I saw my barely 5-foot-6-inch father as being a full 6-foot-7-inches tall.
In his youth he was a trooper in the U.S. Fifth Cavalry. Serving along with Apache scouts, he galloped forward in an attack in a great cavalry charge in the Mexican state of Chihuahua during the 1916 Punitive Expedition under the command of General John J. "Black Jack" Pershing.
Strangely, at his funeral there was a bare mention in the eulogy of that part of my father’s years.
He was lauded as an exceptionally loving husband, father and grandfather. His communal loyalties and activities were praised. Everything the rabbi said was true, but I was remembering the tales of that one aspect of his life that shone so very brightly in my memory.
The Canadian philosopher Marshall McLuhan gave a modernist interpretation of one of the most important truths of human existence: that perception is reality.
The ancient Greeks had a view of their gods as being importantly real; we now view their theological concepts as myth.
When Agrippinna begged Nero to deify her, to make her into a god, she saw that as a reality. The bizarre animal-headed gods and goddess of the Egyptians were real to them.
In our time, we of the Western world value ourselves as monotheists. Yet, the variants of views of God range through the subtle and the obscure to the dynamic.
Pacifist faiths gently sing the praises of a peace-loving deity.
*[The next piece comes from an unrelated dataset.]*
Simulation summary

Formula & Symmetry & Theory & Mass per unit volume [g/cm³] & Mean nearest-neighbor separation [Å] & a-axis length [Å] & Lattice parameter b [Å] & Lattice constant c [Å] & Interaxial angle β in the conventional cell [°] \\
\hline
AsMnSe3 & C2/m & rev-vdW-DF2 & 5.424 & 2.461 & 6.833 & 10.79 & 6.447 & 109.1 \\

The self-immolating and suicide bombing believers of other religious groups clearly have a very different vision of God.
There are those who believe that what God wants of humans is faithful acceptance. There are others who emphasize a good deed rather than a creed.
Judaism daily revels in the unity of God that emphasizes the unity of all of God’s creatures. It trumpets with pride the simple poetic formula offered by the prophet Micah: “It hath been told thee, O man, what is good, and what the LORD doth require of thee: only to do justly, and to love mercy, and to walk humbly with thy God."